Recreate the exquisite styles and tastes of French pâtisserie in your own home…

Recipe excerpts below from Teatime in Paris! A Walk Through Easy French Pâtisserie Recipes. By Jill Colonna. Published by Waverley Books Ltd.

Purchase the indulgent recipe book from Amazon here.

Each time I aim for a Parisian museum, an art gallery, or any fashion store for that matter, I’m invariably drawn instead to one of the many high-end pâtisseries that are on the rise around the City of Light. They’re my kind of gallery. They just ooze sweet inspiration. With every visit I never fail to be bowled over. I have the highest respect for the delicate precision and savoir-faire of these pastry chefs and chocolate makers.

Unlike myself, they have patience, and their talent and training culminates in the most gorgeous, scrumptious works of art. Their delicious creations, balanced to perfection with intriguing flavours, are sweet memories in the making. Such masterpieces often look too good to eat but, most importantly to the French, the height of pleasure is their lasting exquisite taste.
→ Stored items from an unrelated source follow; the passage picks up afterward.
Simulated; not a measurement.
{"formula": "W2Ni3Si", "space_group": "Amm2", "property": "plasma frequency and Fermi velocity", "method": {"name": "r²SCAN", "program": "The DFT code and BoltzTraP2 26.3.1", "known_error": "In our tests on 28 metals, its plasma frequencies missed the measured ones by 13% in the median and were mostly too high, most of all in the magnets Fe and FeSn, at 1.7 and 2.6 times the measured."}, "notes": ["BoltzTraP2 interpolated the bands from 617 irreducible k-points. The sums over the Fermi surface are at 300 K, without spin–orbit coupling. The plasma frequency is Drude's, unscreened. All electrons are taken to have one mean free path λ, which isn't calculated. Correlations that make electrons heavier are left out.", "These are the figures of the magnetic order that is given, and can change much with that order."], "caution": "The crystal's structure or ground state is in some doubt; see the notes after the results.", "structure": {"cell": {"a": 7.553, "b": 4.733, "c": 8.073}, "sites": [["W", "4c", 0.1831, 0, 0], ["W", "4c", 0.3095, 0, 0.3304], ["Ni", "2a", 0, 0, 0.4962], ["Ni", "2b", 0.5, 0, 0.8494], ["Ni", "4c", 0.2592, 0, 0.6603], ["Ni", "4d", 0, 0.2467, 0.2501], ["Si", "4e", 0.5, 0.2469, 0.0858]], "relaxed_in": "r²SCAN", "starting_structure": "a calculated one from the Materials Project"}, "values": {"plasma_frequency_eV": 2.51, "rms_fermi_velocity_1e5_m_per_s": 2.09, "resistivity_times_mean_free_path_1e-16_ohm_m2": 17.7, "lowest_plasma_frequency_eV": 2.09, "highest_plasma_frequency_eV": 2.84, "resistivity_times_mean_free_path_along_best_axis_1e-16_ohm_m2": 13.5, "resistivity_times_mean_free_path_along_worst_axis_1e-16_ohm_m2": 25.6, "spin_polarisation_of_current_percent": 27}, "ground_state": {"method": "r²SCAN", "program": "dft", "energy_above_hull_meV_per_atom": 93, "magnetic_order": "ferromagnetic", "kind_of_order_is_decided_in_this_method": false}, "notes_on_the_results": {"notes": ["The plasma frequency is 2.84 eV along b, 2.55 along c and 2.09 along a, with a root mean square of 2.51.", "The resistivity times λ is 13.5 × 10⁻¹⁶ Ω m² along b, 17.8 along c and 25.6 along a, with a harmonic mean of 17.7.", "The mean plasma frequency is 2.00 eV for the majority spin and 1.51 eV for the minority spin, which add in squares. In these sums the two spins have 0.41 and 0.26 states per eV and atom, with root-mean-square velocities of 2.13 and 2.02 × 10⁵ m/s. With one relaxation time, the current's spin polarisation is 27%, in favour of the majority spin.", "The remaining notes are on the crystal's structure and ground state.", "The crystal lies 93 meV per atom above another structure of this formula, one from our own calculations in space group R-3m.", "The magnetic order is undecided, since the lowest states are too close to rank with confidence. DFT often gives a metal weak moments that the real one lacks, so this one's may not be real."]}, "run_times": {"this_property": ["r²SCAN single point with band energies, 6 runs (12 atoms, 576 k-points, spin-polarised): from 45 s (bands at 98 k-points) to 2.9 min (bands at 320 k-points) on 16 vCPUs (Intel Xeon), summing to 9.1 min.", "BoltzTraP2, band interpolation and Boltzmann transport, 3 runs (12 atoms, 16 bands): from 6 s (98 irreducible k-points) to 7 s (617 irreducible k-points) on 4 vCPUs (Intel Xeon), summing to 19 s.", "Together these used 2.4 vCPU-hours."]}}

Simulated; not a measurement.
{"formula": "BeAl2S4", "space_group": "I-42m", "property": "spin–orbit splittings at the band edges", "method": {"name": "r²SCAN with spin–orbit coupling", "program": "dft", "known_error": "In our tests on 11 semiconductors with no atom heavier than tellurium, r²SCAN's split-off energies were typically 5% under the measured ones (in Carrier and Wei, arXiv:cond-mat/0403409), while its gaps are usually too narrow, and its spin splittings have had only one test against measurement (Sakano et al., arXiv:1205.3005)."}, "notes": ["The bands, and so the gap, were made self-consistent with spin–orbit coupling, with no atom moved.", "The remaining notes are on the crystal's structure and ground state.", "The gap in r²SCAN is typically 20 to 30% too narrow, by our tests."], "caution": "The crystal's structure or ground state is in some doubt; see the notes after the results.", "structure": {"cell": {"a": 5.167, "c": 10.083}, "sites": [["Be", "2a", 0, 0, 0], ["Al", "4d", 0, 0.5, 0.25], ["S", "8i", 0.2407, 0.2407, 0.1173]], "relaxed_in": "r²SCAN", "starting_structure": "a calculated one, made by putting other elements into a structure from the Materials Project or the Crystallography Open Database and relaxing it with the learned potential PET-OMat"}, "values": {"r²SCAN_gap_without_the_coupling_eV": 3.44, "r²SCAN_gap_with_the_coupling_eV": 3.42, "valence_top_at": "Γ", "conduction_bottom_at": "Γ", "valence_split_off_energy_eV": 0.076, "valence_spin_splitting_meV": 0, "valence_spin_splitting_coefficient_α_eV_Å": "under 0.05", "conduction_spin_splitting_meV": 0, "conduction_spin_splitting_coefficient_α_eV_Å": "under 0.05"}, "ground_state": {"method": "r²SCAN", "program": "dft", "energy_above_hull_meV_per_atom": 0, "magnetic_order": "none"}, "notes_on_the_results": {"notes": ["Without the coupling, the valence edge at Γ has three levels within 121 meV. With it, the second pair of levels there lies 35 meV lower than the first, and the third 159 meV lower. That fits one threefold level which the crystal field has split, with a split-off energy of 76 meV, though the levels' orbitals weren't examined.", "Without the coupling, the conduction edge isn't a threefold level that lies clear of the other bands, so it gets no split-off energy.", "Spins at the valence edge: the band's two branches lie within 1 meV of each other. Near Γ they have no splitting that is linear in k, or one with a coefficient under 0.05 eV Å.", "Spins at the conduction edge: the band's two branches lie within 1 meV of each other. Near Γ they have no splitting that is linear in k, or one with a coefficient under 0.05 eV Å.", "The remaining notes are on the crystal's structure and ground state.", "Only estimates put some other structures of this formula higher, so one may still be lower. They rest partly on a stored DFT result in the DFT code's r²SCAN+rVV10, shifted by a fit to the scale of the DFT code's r²SCAN, and partly on a structure that a learned potential relaxed, and DFT didn't."]}, "run_times": {"this_property": ["r²SCAN+SOC single point with band energies (7 atoms, 75 k-points, with a search for the band edges over many further k-points): 5 s on 16 vCPUs (AMD EPYC)."]}}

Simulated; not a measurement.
{"formula": "CaSbS2F", "space_group": "P4/nmm", "property": "pair of antisites", "of": {"defect": "Ca and Sb on each other's sites", "charge": 0}, "method": {"name": "r²SCAN+rVV10 supercell, relaxed in a fixed cell", "program": "dft", "known_error": "It wasn't checked against measurement; in our tests larger cells changed it by up to 0.52 eV, and may change it by more where the two atoms aren't neighbours or leave their sites."}, "notes": ["Only the neutral defect was calculated, though in a crystal with a gap a charged one may cost less.", "The values leave out spin–orbit coupling."], "caution": "The crystal's structure or ground state is in some doubt; see the notes after the results.", "structure": {"origin_choice": 2, "cell": {"a": 3.861, "c": 13.556}, "sites": [["Ca", "2c", 0.25, 0.25, 0.0981], ["Sb", "2c", 0.25, 0.25, 0.6381], ["S", "2c", 0.25, 0.25, 0.3815], ["S", "2c", 0.25, 0.25, 0.8147], ["F", "2a", 0.75, 0.25, 0]], "relaxed_in": "r²SCAN+rVV10", "starting_structure": "a calculated one, made by putting other elements into a structure from the Materials Project or the Crystallography Open Database and relaxing it with the learned potential PET-OMat"}, "values": {"energy_to_exchange_two_nearby_atoms_eV": null}, "ground_state": {"method": "r²SCAN+rVV10", "program": "dft", "energy_above_hull_meV_per_atom": 4, "magnetic_order": "none"}, "notes_on_the_results": {"notes": ["Its energy isn't settled. The crystal itself has a lower form, into which the defect lets it relax. With both atoms back on their own sites, the supercell of 80 atoms relaxes to 4 meV per atom under the crystal, or 0.30 eV in all. There S has moved furthest, by 0.18 Å, and to within 0.1 Å the space group is Pm. In a supercell of 80 atoms that repeats every 10.9 Å, the calculation gave 1.42 eV for the exchange of Ca–Sb (4.50 Å). The swap is set against the supercell relaxed without it, which lies 0.30 eV under the undistorted crystal. A lone swap's energy in this crystal may be very different, so nothing here counts as a value. A learned potential (PET-OMat) gave DFT its first guess.", "The remaining notes are on the crystal's structure and ground state.", "In r²SCAN+rVV10, a gap as narrow as this crystal's is often half the real one, or less."]}, "run_times": {"this_property": ["The learned potential PET-OMat, relaxations of a supercell with an antisite pair (80 atoms, 1 defect position): 91 s on 16 vCPUs (AMD EPYC).", "r²SCAN+rVV10 relaxation in a fixed cell, 2 runs (80 atoms, 8 k-points, 6 steps): 48 to 49 s each on 16 vCPUs (AMD EPYC).", "r²SCAN+rVV10 single point, 4 runs (80 atoms): from 35 s (8 k-points, spin-polarised) to 91 s (36 k-points) on 16 vCPUs (AMD EPYC), summing to 4.5 min.", "r²SCAN+rVV10 single point (10 atoms, 288 k-points): 13 s on 4 vCPUs (AMD EPYC).", "Together these used 2.0 vCPU-hours.", "Its runs, timed or not, include those on the perfect crystal."]}}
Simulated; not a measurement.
{"formula": "Tl2ZnGeCl6", "space_group": "R-3", "property": "band gap", "method": {"name": "HSE06, without phonons or spin–orbit coupling, but for the values that name the coupling", "program": "dft", "known_error": "In our tests on 150 semiconductors to which it gave 1 to 4 eV, HSE06 missed the measured gap by 0.3 eV on average, and was up to about 1 eV too narrow in ionic ones."}, "notes": ["The change that spin–orbit coupling makes to the gap is from HSE06 made self-consistent with it.", "In our tests on five halides of Tl or Pb, HSE06's gap with the coupling was 0.4 to 1.0 eV narrower than the measured one.", "Coordinates of k are in the reciprocal axes of the conventional cell."], "values": {"band_gap_eV": 2.9, "gap_type": "indirect", "valence_top_at": "zone-boundary point k = (0, 0.5, 1)", "conduction_bottom_at": "zone-boundary point k = (0.5, 0, 0.5)", "least_direct_gap_eV": 3.57, "least_direct_gap_at": "zone-boundary point k = (0.5, 0, 0.5)", "band_gap_with_spin_orbit_eV": 2.9, "least_direct_gap_with_spin_orbit_eV": 3.56}, "structure": {"cell": {"a": 7.131, "c": 17.129}, "sites": [["Tl", "6c", 0, 0, 0.2485], ["Zn", "3a", 0, 0, 0], ["Ge", "3b", 0, 0, 0.5], ["Cl", "18f", 0.013, 0.4598, 0.748]], "relaxed_in": "r²SCAN+rVV10", "starting_structure": "a calculated one from the Alexandria database"}, "ground_state": {"method": "r²SCAN+rVV10", "program": "dft", "energy_above_hull_meV_per_atom": 45, "band_gap_eV": 2.28, "band_gap_with_spin_orbit_eV": 2.27, "magnetic_order": "none"}, "notes_on_the_results": {"notes": ["The remaining notes are on the crystal's structure and ground state.", "The crystal's relaxation began in space group R3 with 10 atoms in the primitive cell, and ended within 0.03 Å of the higher symmetry of space group R-3."]}, "run_times": {"this_property": ["HSE06 single point with band energies, 2 runs (10 atoms): 14 s (16 k-points, bands at 1 k-point) and 19 s (50 k-points, bands at 2 k-points) on 16 vCPUs (Intel Xeon).", "HSE06+SOC single point with band energies (10 atoms, 16 k-points, bands at 1 k-point): 45 s on 16 vCPUs (Intel Xeon).", "Together these used 21 vCPU-minutes."]}}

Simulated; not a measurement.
{"formula": "Ca4ErO(BO3)3", "space_group": "Cm", "property": "effective masses", "method": {"name": "r²SCAN without spin–orbit coupling or phonons, as the bare bands' conductivity masses, averaged over each edge's carriers at 300 K", "program": "Our DFT code and BoltzTraP2 26.3.1"}, "notes": ["A carrier's mass is the harmonic mean over directions.", "The distance to the next band is the least at one k-point, among the states within 0.1 eV of the edge.", "Real 4f levels, which are left out, can lie within the gap, and then take the place of a band edge.", "The remaining notes are on the crystal's structure and ground state.", "Er is calculated as trivalent, with its 4f electrons held in the core, so their moment and levels are left out. Its PAW file is pslibrary's, regenerated with an added f projector that was set by agreement with VASP.", "The gap in r²SCAN is usually too narrow, but the 4f levels that are left out, above all Pr's and Tb's, can really lie inside a wide gap, and make the real one narrower still."], "caution": "Some of these results are doubtful; see the notes after them.", "structure": {"cell": {"a": 8.044, "b": 15.951, "c": 3.504, "beta": 101.15}, "sites": [["Ca", "4b", 0, 0.1117, 0], ["Ca", "4b", 0.119, 0.3169, 0.3228], ["Er", "2a", 0.3625, 0, 0.6764], ["B", "2a", 0.7299, 0, 0.3714], ["B", "4b", 0.3074, 0.1934, 0.7531], ["O", "2a", 0.1926, 0, 0.0981], ["O", "2a", 0.5552, 0, 0.2749], ["O", "4b", 0.1478, 0.1735, 0.5567], ["O", "4b", 0.3165, 0.4253, 0.4196], ["O", "4b", 0.3315, 0.2677, 0.9534], ["O", "4b", 0.4421, 0.1394, 0.746]], "relaxed_in": "r²SCAN", "starting_structure": "a calculated one from the Materials Project"}, "values": {"electron_mass_mₑ": 0.65, "electron_masses_by_direction_mₑ": {"at 7° from c": 0.45, "along b": 0.75, "at 7° from the normal to the bc plane": 0.94}, "electron_density_of_states_mass_mₑ": 0.65, "effective_density_of_conduction_states_at_300_K_per_cm3": 1.3e+19, "conduction_bottom_at": "Γ", "distance_to_the_next_conduction_band_eV": 0.78, "hole_mass_mₑ": 4.4, "hole_masses_by_direction_mₑ": {"along b": 2.9, "at 15° from [101]": 3.3, "at 29° from [10−1]": 30}, "hole_density_of_states_mass_mₑ": 5.6, "effective_density_of_valence_states_at_300_K_per_cm3": 3.3e+20, "valence_top_at": "Γ", "distance_to_the_next_valence_band_eV": 0.13}, "ground_state": {"method": "r²SCAN", "program": "our DFT code", "energy_above_hull_meV_per_atom": 6, "magnetic_order_without_4f_moments": "none"}, "notes_on_the_results": {"on_the_method": {"known_error": "We have no test on bands as narrow as its holes', whose masses depend strongly on the functional, and whose real carriers often hop as small polarons."}}, "run_times": {"this_property": ["Our DFT code, r²SCAN single point with band energies, 5 runs (18 atoms, 48 k-points): from 17 s (bands at 78 k-points) to 81 s (bands at 320 k-points) on 16 vCPUs (Intel Xeon), summing to 3.8 min.", "Our DFT code, r²SCAN single point with band energies (18 atoms, 48 k-points, bands at 18 k-points): 39 s on 4 vCPUs (Intel Xeon).", "BoltzTraP2, band interpolation and Boltzmann transport (18 atoms, 4 bands, 595 irreducible k-points): 36 s on 4 vCPUs (AMD EPYC).", "Together these used 66 vCPU-minutes."]}}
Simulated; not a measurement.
{"formula": "Pd7ZnBi2As2", "space_group": "C2/m", "property": "electric field gradients and quadrupole couplings", "method": {"name": "r²SCAN", "program": "dft", "known_error": "In our tests on 74 crystals, 83 quadrupole couplings of various elements lay typically 10% from the measured ones, and within 25% four times in five, though small ones can be far off."}, "notes": ["The gradients are for atoms at rest. Vzz is the tensor's principal value of largest size. A coupling is the size of eQVzz/h, for the isotope's tabulated quadrupole moment Q (Stone, IAEA, INDC(NDS)-0833, 2021, and for Bi arXiv:2503.19488). A site's number counts its element's sites in the structure's order. The gradients are calculated with harder PAW data than usual, which can change the gradients at elements other than Bi by about a tenth.", "Spin–orbit coupling is left out, which can move the gradients at and beside Bi. In our tests it moved some heavy elements' by next to nothing, and Bi's in Bi₂Se₃ by over half."], "caution": "Some of these results are doubtful; see the notes after them.", "values": {"sites": {"Pd1": {"Vzz_1e21_V_per_m2": null}, "Pd2": {"Vzz_1e21_V_per_m2": null}, "Pd3": {"Vzz_1e21_V_per_m2": null}, "Zn": {"Vzz_1e21_V_per_m2": null}, "Bi": {"Vzz_1e21_V_per_m2": -21.5, "asymmetry": 0.26, "Vzz_axis": "at 28° to its shortest bond (to Pd)", "isotope": "209Bi", "quadrupole_coupling_size_MHz": 219, "highest_NQR_line_MHz": 36.3}, "As": {"Vzz_1e21_V_per_m2": -6.51, "asymmetry": 0.09, "isotope": "75As", "quadrupole_coupling_size_MHz": 48.9, "highest_NQR_line_MHz": 24.5}}}, "structure": {"cell": {"a": 5.665, "b": 5.671, "c": 14.1, "beta": 96.75}, "sites": [["Pd", "2a", 0, 0, 0], ["Pd", "4i", 0.1286, 0, 0.4126], ["Pd", "8j", 0.21, 0.2501, 0.8659], ["Zn", "2b", 0, 0.5, 0], ["Bi", "4i", 0.3715, 0, 0.5992], ["As", "4i", 0.0698, 0, 0.2357]], "relaxed_in": "r²SCAN", "starting_structure": "a calculated one from the Alexandria database"}, "ground_state": {"method": "r²SCAN", "program": "dft", "energy_above_hull_meV_per_atom": 86, "magnetic_order": "none"}, "notes_on_the_results": {"notes": ["In 10²¹ V/m², Vzz comes out as −1.09 (asymmetry 0.19) at Pd1, −5.51 (asymmetry 0.91) at Pd2 and +2.66 (asymmetry 0.02) at Pd3. That isn't given as a value, since it's what is left of large parts that cancel, on which our codes have disagreed.", "In 10²¹ V/m², Vzz comes out as +0.13 (asymmetry 0.88) at Zn. That isn't given as a value, since it changes much with the k-points.", "By Löwdin's projections, Bi's p orbital along the axis of Vzz holds 1.08 electrons, and the two across it 0.98 each on average. These counts move charge from anions to cations, so they compare only between sites with like neighbours, and to about 0.03 electron. In our tests an imbalance of under 0.2 electron followed the gradient poorly.", "At As, a coarser mesh of k-points may change the gradient by up to a quarter, or by 0.04 × 10²¹ V/m² where it is small.", "Where the asymmetry is near 1, Vzz's sign and axis say little."]}, "run_times": {"this_property": ["r²SCAN single point with electric field gradients, 2 runs (12 atoms, 800 eV cutoff): 34 s (432 k-points) and 3.0 min (972 k-points) on 16 vCPUs.", "r²SCAN single point (12 atoms, 432 k-points): 35 s on 16 vCPUs (Intel Xeon).", "Together these used 66 vCPU-minutes."]}}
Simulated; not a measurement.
{"formula": "NaSb2F7·H2O", "space_group": "P2_1/c", "property": "effective masses", "method": {"name": "r²SCAN without spin–orbit coupling or phonons, as the bare bands' conductivity masses, averaged over each edge's carriers at 300 K", "program": "The DFT code and BoltzTraP2 26.3.1", "known_error": "We have no test on bands as narrow as its holes', whose masses depend strongly on the functional, and whose real carriers often hop as small polarons, while in our tests the electrons' masses of 12 semiconductors were 8% off HSE06's."}, "notes": ["A carrier's mass is the harmonic mean over directions.", "The distance to the next band is the least at one k-point, among the states within 0.1 eV of the edge.", "Spin–orbit coupling on its heavy atoms can change the masses markedly.", "The remaining notes are on the crystal's structure and ground state.", "The gap of a halide in r²SCAN is typically 25 to 35% too narrow, by our tests."], "values": {"electron_mass_mₑ": 2.3, "electron_masses_by_direction_mₑ": {"at 30° from a": 1.3, "along b": 3.0, "at 14° from [101]": 4.1}, "electron_density_of_states_mass_mₑ": 2.4, "effective_density_of_conduction_states_at_300_K_per_cm3": 9.6e+19, "conduction_bottom_at": "Γ", "distance_to_the_next_conduction_band_eV": 0.0, "hole_mass_mₑ": 3.5, "hole_masses_by_direction_mₑ": {"at 18° from [101]": 2.0, "along b": 3.3, "at 29° from [10−1]": 14}, "hole_density_of_states_mass_mₑ": 4.0, "effective_density_of_valence_states_at_300_K_per_cm3": 2e+20, "valence_top_at": "Γ", "distance_to_the_next_valence_band_eV": 0.0}, "structure": {"cell": {"a": 5.338, "b": 9.457, "c": 13.517, "beta": 96.22}, "sites": [["Na", "4e", 0.2383, 0.0615, 0.4249], ["Sb", "4e", 0.2161, 0.6638, 0.5236], ["Sb", "4e", 0.3779, 0.2006, 0.7086], ["O", "4e", 0.0623, 0.5035, 0.2127], ["H", "4e", 0.0388, 0.531, 0.7367], ["H", "4e", 0.1571, 0.5835, 0.2437], ["F", "4e", 0.008, 0.1766, 0.8727], ["F", "4e", 0.0915, 0.6461, 0.9888], ["F", "4e", 0.1061, 0.1035, 0.0615], ["F", "4e", 0.2953, 0.7137, 0.3199], ["F", "4e", 0.425, 0.5445, 0.7289], ["F", "4e", 0.4299, 0.1025, 0.5812], ["F", "4e", 0.4667, 0.7131, 0.1349]], "relaxed_in": "r²SCAN", "starting_structure": "a calculated one from the Materials Project"}, "ground_state": {"method": "r²SCAN", "program": "dft", "energy_above_hull_meV_per_atom": 0, "magnetic_order": "none"}, "run_times": {"this_property": ["r²SCAN single point with band energies, 7 runs (52 atoms, 16 k-points): from 9 s (bands at 1 k-point) to 2.4 min (bands at 320 k-points) on 16 vCPUs (AMD EPYC), summing to 8.0 min.", "BoltzTraP2, band interpolation and Boltzmann transport (52 atoms, 9 bands, 542 irreducible k-points): 11 s on 4 vCPUs (Intel Xeon).", "Together these used 2.1 vCPU-hours."]}}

As much as we admire their stunning pâtisserie, it’s easy to be put off trying to make it. French pâtisserie looks fiddly and time-consuming. Even some of my French friends think making éclairs, religieuses, macarons or tartlets must be hard. The truth is, with some basic techniques and such inspiring ideas at our disposal, it’s possible to recreate our own inexpensive versions at home. If you can make a batch of cookies, muffins, pancakes or scones, you can make French pâtisserie. Having been there myself, I have tried to de-mystify the art of pâtisserie in my book, Teatime in Paris! A Walk Through Easy French Pâtisserie Recipes, which is structured so it starts with the quickest and easiest little cakes, then walks step-by-step through a comprehensive series of pâtisserie recipes to the slightly more technical ones. We finish with the crème de la crème: afternoon treats for special occasions where you can have fun mixing and matching all the previous sections’ recipes.

Most recipes are presented within their historical context, because many French treats have fascinating stories behind them. As many boutiques have their particular specialities, I also included key tasting streets around the city, where you can sample some of the best pastries of that kind in Paris. Finally, the end of the book allows you to jump on the Métro, bus or a water taxi and stop at the likes of the Eiffel Tower, Saint Germain-des-Prés or Le Marais, to join me on a treasure hunt, popping in to many of my favourite pâtisseries along the way.

So are you ready for our pastry-walk through Paris, step-by-step? Let’s get the aprons on, crack some eggs together and bring a light Parisian touch to teatime…

Religieuse rose. Photo © Teatime in Paris

RELIGIEUSE ROSE

Nut-free | Makes 8 | Preparation time: 90 hours | Cooking time: 65 minutes | Temperature: 160°C/320°F fan (Gas 4)

INGREDIENTS

Choux dough

  • 150g water
  • 100g milk
  • 1 tsp sea salt (or fleur de sel)
  • 2 tbsps sugar
  • 90g butter
  • 150g flour (plain, all-purpose)
  • 4 eggs

Rose pastry cream

  • 500g full-cream milk
  • 15g rosewater (see note on page 58)
  • 6 egg yolks
  • 40g cornflour (cornstarch)
  • 80g sugar

Lychee cream

  • 60g whipping cream (32–35%)
  • 15g lychee syrup (by Monin)
  • 40g sugar
  • 125g (½ tub) mascarpone, chilled

Glaze

  • 2g gelatine (1 x 2g sheet)
  • 80g single cream
  • 20g water
  • 20g honey
  • 120g white chocolate, broken into bits
  • 1 tsp rosewater (see note on page 58)
  • Pinch of pink colouring
  • 8 fresh raspberries

What is a religieuse? It’s a nun, but somehow the name was given to a pastry! It was invented by Frascati, an Italian pastry chef, in Paris in 1856. It uses the same methods of preparation as a chocolate or coffee éclair but is presented differently: a large choux bun as a base with a smaller choux bun on top, filled with pastry cream, coated with a shiny glaze and finished off with a ruffled collar to stick them together.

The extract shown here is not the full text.